Because it is a natural product, leather does require some more maintenance and does have some disadvantages. With time, it is quite normal for the leather to absorb moisture, then dry and harden. This can cause cracking of the outside layer, and can be avoided using leather balm. This balm can be found in most footwear specialty stores or online, it helps hydrate the leather and keep it soft over long periods. Unfortunately for most, this sport isn’t always played in dry conditions. As mentioned, leather absorbs moisture and when it rains, the leather will naturally become wet and heavy. This isn’t performance hindering, but can be an annoyance for some athletes. Ensuring the leather dries before it’s next use is critical in maintaining its quality.
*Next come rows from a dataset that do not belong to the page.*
Neural-network predictions for known or invented materials (not calculations).

[ML-r2SCAN + spin-orbit coupling] C₃₆H₂₆Cl₂Fe₂I₈ (P1̄, no. 2): r2SCAN band gap with spin-orbit coupling = 1.95 eV
[ML-r2SCAN+rVV10] Ag₅AuTe₄ (C2/m, no. 12): cohesive energy per atom = 2.95 eV per atom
# Learned estimates of DFT results for real and hypothetical materials (not simulated directly)

ML-DD-RSH-CAM gives v(O) in antiperovskite K₃OBr (remark: further charges may be stable) a transition level above valence band (+1/0) of 3.4 eV.
ML-DD-RSH-CAM gives Co on Mg's site in Mg7ZnNi2O10 (P-3m1) (remark: further charges may be stable) a transition level above valence band (+1/0) of 2.3 eV.
ML-r²SCAN+rVV10 with HSE06 band edges predicts that F on Te's site in InSiTe3 (P-31m) (remark: further charges may be stable) has a transition level above valence band (+1/0) of 1.0 eV.
ML-r²SCAN+rVV10 with HSE06 band edges predicts that a Ce atom occupying an Ag lattice site in TlAgTe (Pnma) (remark: further charges may be stable) has a transition level above valence band (+1/0) of 1.0 eV.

# Values estimated by a neural network for materials that may not exist (not calculations)

formula & space group & system & functional & remark & CBM depth below vacuum [eV] \\
\hline
BaSm2NiO5 & Immm & (031) surface, from the bulk band edges & ML-r2SCAN+U & 4f levels left out & 1.39 \\
Cd2GeO4 & R-3 & (01-12) surface, from the bulk band edges & ML-r2SCAN & - & 5.06 \\
(001) orthorhombic As1 Cd1 Ga1 S1 surface & #25 & from the bulk band edges & ML-HSE06 & - & 3.83 \\
(210) orthorhombic Cu1 Hf1 Li1 Se3 surface & #62 & from the bulk band edges & ML-HSE06 & - & 4.03 \\
(100) tetragonal europium arsenate surface & #141 & from the bulk band edges & ML-r2SCAN & - & 6.84 \\
(110) orthorhombic germanium dioxide surface & #20 & from the bulk band edges & ML-r2SCAN & - & 5.12 \\
Fr5AgO2Te & P4/mmm & (103) surface, from the bulk band edges & ML-r2SCAN & - & 1.16 \\
Mg5CdS6 & P31m & (0001) surface, from the bulk band edges & ML-HSE06 & - & 2.90 \\
(10$\bar{1}$0) hexagonal As5 F3 O15 Sc6 surface & #176 & from the bulk band edges & ML-HSE06 & - & 2.46 \\
(110) orthorhombic Al1 F1 O4 Sr3 surface & #62 & from the bulk band edges & ML-r2SCAN & - & -0.50 \\
(101) tetragonal tritin tetroxide surface & #135 & from the bulk band edges & ML-HSE06 & - & 2.88 \\
(0001) rhombohedral As2 Na4 Zn1 surface & #166 & from the bulk band edges & ML-HSE06 & - & 1.90 \\
(001) orthorhombic B1 La7 O16 Sr4 surface & #62 & from the bulk band edges & ML-HSE06 & - & 0.06 \\
(20$\bar{1}$) monoclinic calcium triphosphide surface & #12 & from the bulk band edges & ML-r2SCAN & - & 3.16 \\
KCr3Si2O9 & P63/mmc & (10-10) surface, from the bulk band edges & ML-HSE06 & - & 2.36 \\
(201) monoclinic Cr1 O4 S1 Si1 surface & #15 & from the bulk band edges & ML-HSE06 & - & 3.41 \\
Compound & Symmetry & System & Theory & Result \\
\hline
YAuSb & Imm2 & (110) surface & ML-DFT-r2SCAN & vacuum work function 4.07 eV \\
SrAl$_{2}$Te$_{4}$ & Cccm & - & ML-DFT-HSE06 & estimated band gap 2.21 eV \\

Values estimated by a neural network for possibly hypothetical materials:

monoclinic Bi2SO5 (space group Pc) by ML-r2SCAN+rVV10 => VB1–VB2 splitting 0.30 eV
tetragonal Mn3Na4F12 (space group I4_1/amd) by ML-r2SCAN+U => electron m* (∥ c) 14 m₀
triclinic C14H24CuN2O10S4 (space group P-1) by ML-r2SCAN+rVV10 => energy separation to the next valence band of the same spin 0.49 eV
rhombohedral InAuPtBa (space group R3m) by ML-r²SCAN => Re(ε) at 633 nm -6
DySi2Ga4 (space group I4/mmm) by ML-r²SCAN => bulk modulus 81 GPa
tetragonal Ga4CoFeMn2 (space group P4/mmm) by ML-r²SCAN => ratio of bulk to shear moduli (K/G) 1.9
tetragonal CaCu2F8 (space group I422) by ML-r2SCAN shifted to the HSE06 gap => absorption threshold for vertical transitions at α = 10 μm⁻¹ 4.5 eV
monoclinic Pt3Cu16C4 (space group C2/m) by ML-r²SCAN => bulk modulus 176 GPa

A final long-term issue can be the overstretching of the leather. Some brands may neglect any supporting material and with long use, a very soft leather can over stretch and have little amounts of structure. This can be adjusted with tying the laces tighter but again, may be an annoyance for some.
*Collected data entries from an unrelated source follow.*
# Learned estimates of DFT results for real and hypothetical materials (not first-principles results)

- Nb3Te on Si(001), with segregated Ge: ML-r2SCAN with HSE06 band edges (remark: this method failed a lab check) Schottky barrier height for holes 0.71 eV
- iridium ditelluride on germanium (001): ML-r2SCAN with HSE06 band edges (remark: this method failed a lab check) Schottky barrier height for holes 0.02 eV
- Yb3Ge5 on silicon (110): ML-r2SCAN with HSE06 band edges (remark: this method failed a lab check) Schottky barrier height for holes 0.56 eV
- TaNi2 on boron arsenide (001): ML-r2SCAN with HSE06 band edges (remark: this method failed a lab check) Schottky barrier height for holes 0.46 eV
- TiIr3 on boron arsenide (001): ML-r2SCAN with HSE06 band edges (remark: this method failed a lab check) Schottky barrier height for holes 0.46 eV
- Ir2Si on zinc oxide (0001): ML-r2SCAN with HSE06 band edges (remark: this method failed a lab check) Schottky barrier height for holes 2.84 eV
- lanthanum dicarbide on cadmium selenide (000-1): ML-r2SCAN with HSE06 band edges (remark: this method failed a lab check) Schottky barrier height for holes 1.69 eV
- Pt3Zn on α-Ga2O3 (0001): ML-r2SCAN with HSE06 band edges (remark: this method failed a lab check) Schottky barrier height for holes 3.04 eV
# Estimates from a network trained on simulations for known or invented materials (not first-principles results)

We ran ML-DFT-r2SCAN on a (10-1)-oriented Bi₄MoO₁₂Te surface in P2₁ and found that its ionization energy is 6.29 eV. When a (0001)-oriented ILuO₆Pb surface in P312 is calculated with ML-r2SCAN+rVV10, the ionization energy is 5.84 eV. We ran ML-r2SCAN+rVV10 on a (001)-oriented Be₃HgMg₇Te₁₁ surface in C2 and found that its ionization energy is 5.81 eV. When a (001)-oriented AmO₄Rb₃ surface in P2/c is calculated with ML-r2SCAN+U, the ionization energy is 1.87 eV. When a (21-30)-oriented BiCsO₃ surface in P6₃22 is calculated with ML-DFT-r2SCAN, the ionization energy is 5.12 eV. We ran ML-DFT-r2SCAN on a (113)-oriented AgC₂Na surface in P4/mmm and found that its ionization energy is 4.77 eV. We ran ML-DFT-r2SCAN on a (110)-oriented BiMoO₄ surface in P4₂/m and found that its ionization energy is 4.18 eV. We ran ML-r2SCAN+rVV10 on the (001) surface of Ba3GeI2 in Fddd and found that its ionization energy is 2.48 eV.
Neural-network predictions for known or invented materials.

Q: What does ML-r2SCAN+rVV10 give for amorphous Se75Ge20Ta5 (remark: a learned potential made the glass)?
A: The formation energy is -0.2 eV per atom.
Crystal, Theory, Remark, Young's modulus [GPa]
glassy (TeO₂)₀.₇(BaO)₀.₂₃(ZrO₂)₀.₀₇, ML-r2SCAN+rVV10, a learned potential made the glass, 38.0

The Nike Mercurial remains the face of thin synthetic footwear as it was one of the first to start using it as a material in the early 2000s.
Now let’s talk about synthetic materials. A synthetic upper material is any sort of product that is created and manufactured by man, whether it’s a plastic or a knitted material. This material, much like many that are man-made, are designed to be less expensive, lighter and thinner, and overall easier to maintain in the long-run. There are many forms of synthetics, from thin and plasticy all the way to thick and padded. The type of synthetic will depend on what the manufacturer wants it designed for. The recent trend since 2014 has been knitted synthetics coated with protecting layers to offer a very sock-like feel while keeping the exposed knit covered and protected from wear. Synthetics in general are not designed to stretch like leather would, some elasticated synthetics (like knit) may stretch with force but then return to its initial shape afterwards. On the ball and on foot, synthetics can vary depending on the build. A thinner knit will feel soft on foot but barefoot and close to the ball, whereas a padded synthetic will feel more comfortable and leather-like.
Synthetic being a man-made material means it offers properties that leather would not. It very rarely stretches or forms to the shape of a foot, and may be less comfortable at the start of wear. However many synthetics do not absorb moisture and remain lighter when playing in wet conditions. This also applies to maintenance and durability, since water does not penetrate the actual synthetic, it generally is easier to clean and does not need to be treated with any balm during long-term use.
To wrap up, the current market is a mix of many materials. From knits, to thick kangaroo leather, and sometimes combinations of both! An example is the new Copa Sense.1 from Adidas , which offers a padded synthetic midfoot and a kangaroo leather forefoot for a hybrid offering of both materials.
Preferences are different from person to person, and each shoe and it’s upper offer different experiences and properties.